Now in the church at Antioch there were prophets and teachers: Barnabas, Simeon called Niger, Lucius of Cyrene,
Remember the men From Cyprus and Cyrene who first went to Antioch? These could be those guys. The first guys who fled Jerusalem and headed north past Samaria through Syria to Antioch; these men might specifically be the ones mentioned who spoke to the Greeks.
Simeon is quite possibly the same Simon of Cyrene who carried the cross for Jesus. He becomes a disciple, has two sons, Alexander and Rufus; and years later writing to the Romans Paul will greet Rufus and his mother, Simeon’s wife. What a great story. And in this case, it’s as likely to be true as not.
Manaen (who had been brought up with Herod the tetrarch),
Little is known about Manaen, but consider the Herods. Herod the Great, builder of the temple, Caesarea, and… oops I made a mistake the other day (and if Rick Cook is my source we’re gonna have a good talk) … here’s my chance to fix it.

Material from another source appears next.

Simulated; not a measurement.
{"formula": "CaLa2In3", "space_group": "P-3m1", "property": "orbital make-up of the electronic states", "method": {"name": "r²SCAN, with Löwdin's projections of the states", "program": "our DFT code", "known_error": "In our tests on 61 crystals, our DFT code and VASP agreed within 0.05 eV on a centre and 1 point on a share nine times in ten, but another choice of orbitals often changes a share by 10 to 60% of itself, and typically moves a centre by 0.1 eV, or by 0.3 for an early metal's d and 0.7 for a metal's p."}, "notes": ["Our DFT code projects the states on free atoms' orbitals, made orthogonal by Löwdin's method, and our own script averages over energy, so counts and shares are approximate.", "A shell's centre is the mean energy of the middle 80% of its filled states, over all its element's atoms, and its marks are the means around their 10% and 90% points. Its count includes its share of the bonds, so a formally empty shell has one too.", "Energies are from the Fermi level, and states are counted down to −12 eV, or −17 for La 5d, In 5s and In 5p. A shell may have gaps between its marks, so its centre is a mean and needn't be a level. Weight in a distant band can pull a mark far out, and the centre too.", "Densities of states are of both spins, and are converged to about 5%, except beside narrow peaks and in dips. Those at the Fermi level are averaged over about 0.1 eV, so beside a steep edge they take in its tail.", "The rest of the states lies in shells that aren't named, such as most elements' outer s, or in no orbital, as between the atoms. Most metals' empty p shells aren't projected on, so their neighbours' counts and shares take in part of that weight.", "The empty d shell of Ca is projected on for the shares, and not for the counts.", "The d shells of Ca and La are wide enough to take in part of the neighbours' states, so their weight in the filled states and at the Fermi level can be too high.", "The f shell of La is empty in the free atom, so its count is mixed in from other states, and its weight in the filled states and at the Fermi level depends much on the projection.", "These states are calculated without spin–orbit coupling, which would split In 5p."], "values": {"filled_shells": {"La 5d": {"electrons_per_atom": 2.3, "centre_eV": -1.94, "lower_mark_eV": -5.4, "upper_mark_eV": -0.3}, "La 4f": {"electrons_per_atom": 0.1, "centre_eV": -0.94, "lower_mark_eV": -3.1, "upper_mark_eV": -0.1}, "In 5s": {"electrons_per_atom": 1.3, "centre_eV": -5.41, "lower_mark_eV": -6.4, "upper_mark_eV": -3.4}, "In 5p": {"electrons_per_atom": 2.2, "centre_eV": -1.55, "lower_mark_eV": -3.9, "upper_mark_eV": -0.4}}, "states_at_the_fermi_level_per_eV_per_atom": 0.58, "mean_states_per_eV_per_atom_in_ranges_from_the_fermi_level": {"−1.5 to 0 eV": 0.66, "−0.3 to 0 eV": 0.62, "0 to 0.3 eV": 0.56, "0 to 1.5 eV": 1.11}, "shares_at_the_fermi_level_percent": {"La 5d": 43, "In 5p": 32, "Ca 3d": 12, "La 4f": 6, "In 5s": 4, "the rest": 4}, "states_at_the_fermi_level_per_eV_per_atom_of_its_element": {"Ca 3d": 0.4, "La 5d": 0.74, "La 4f": 0.11, "In 5s": 0.04, "In 5p": 0.37}}, "structure": {"cell": {"a": 5.54, "c": 13.655}, "sites": [["Ca", "2d", "1/3", "2/3", 0.1673], ["La", "1a", 0, 0, 0], ["La", "1b", 0, 0, 0.5], ["La", "2d", "1/3", "2/3", 0.6752], ["In", "2c", 0, 0, 0.2485], ["In", "2d", "1/3", "2/3", 0.4172], ["In", "2d", "1/3", "2/3", 0.9189]], "relaxed_in": "r²SCAN", "starting_structure": "a calculated one from the Alexandria database"}, "ground_state": {"method": "r²SCAN", "program": "our DFT code", "energy_above_hull_meV_per_atom": 11, "magnetic_order": "none"}, "notes_on_the_results": {"notes": ["Within 1.5 eV of the Fermi level the density of states, per eV and atom and averaged over about 0.1 eV, is highest (2.17) at the upper end of that range. Within 1.5 eV of the Fermi level it is lowest (0.53) at +0.10 eV."]}, "run_times": {"this_property": ["Our DFT code, r²SCAN single point with density of states, 2 runs (12 atoms, 192 k-points, 980-point k-mesh for the density of states): 28 to 31 s each on 16 vCPUs (AMD EPYC).", "Of these, the runs added for the analysis of the shells (methods run: r²SCAN) used 7.5 vCPU-minutes.", "Of these, the runs added for the analysis of the Fermi level (methods run: r²SCAN) used 8.3 vCPU-minutes.", "A calculation may also rest on runs that weren't added for it."]}}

Tetrarch means ruler of 1/4. But it’s more complicated then saying Herod had 4 sons and divided the kingdom four ways. His first son was named Antipater. He would be accused of a plot to murder his father and executed and would then be succeeded by Archelaus, who would get replaced by a Roman prefect not many years later. Herod the Great’s will was contested when he died, and I forget all the details, but I know that of his sons still alive, Antipas did receive and keep Galilee as his region to rule. There’s a lot of cool, pretty evil, history here; but I’m just going to focus on Antipas.
He’s the Herod for whom Salome danced and then, at her request, cut off John the Baptists head. He’s the one Pilate sent Jesus to see, trying to pass the buck; he wanted to see Jesus do a miracle.
About 10 years later he lost his rule to his nephew Herod Agrippa. It was Herod Agrippa who executed James son of Zebedee, and arrested Peter. He’s the one who just got eaten with worms in the last chapter.
Herod the Great is known as the great architect, among other things. His son Antipas, having been given the region of Galilee to govern; set out to surpass his father in building amazing things to impress Rome. He made his capital at Sepphoris, which was a city on hill, about a 4 mile walk from Nazareth. One of the wonders of Sepphoris was the building of the theatre. I attributed that, wrongly, the other day to his dad, Herod the Great. I get mixed up occasionally, and I will enjoy correcting that now … if you can right a wrong, right a wrong; if you can’t, just write a song. get some folks to sing along, then the throng might right the wrong… anyway, righting a wrong here. Herod Antipas, the Tetrarch and son of Herod the Great, built a theatre in Sepphoris and the magnitude of the work drew labor from miles around; making it likely Joseph the carpenter accompanied by his son Jesus would have worked on that theatre. This is the basis for the musical I wrote, “Carpenters and Kings” aka “Build”, the punchline being God chose a carpenter to raise a king, a man who felt so daunted to have the son of God under his charge, fretting over the fact that all he had to teach him was how to build. I picture the Lord saying, “exactly!”
This song “Sepphoiris” AKA “City On A Hill” is in the new little Johnson/Mackintosh musical “Beyond Reach” #beyondreachmusical (Scamardella, how do I do #s?) which is going to be performed Friday and Saturday at the Ed Jones Dome next month.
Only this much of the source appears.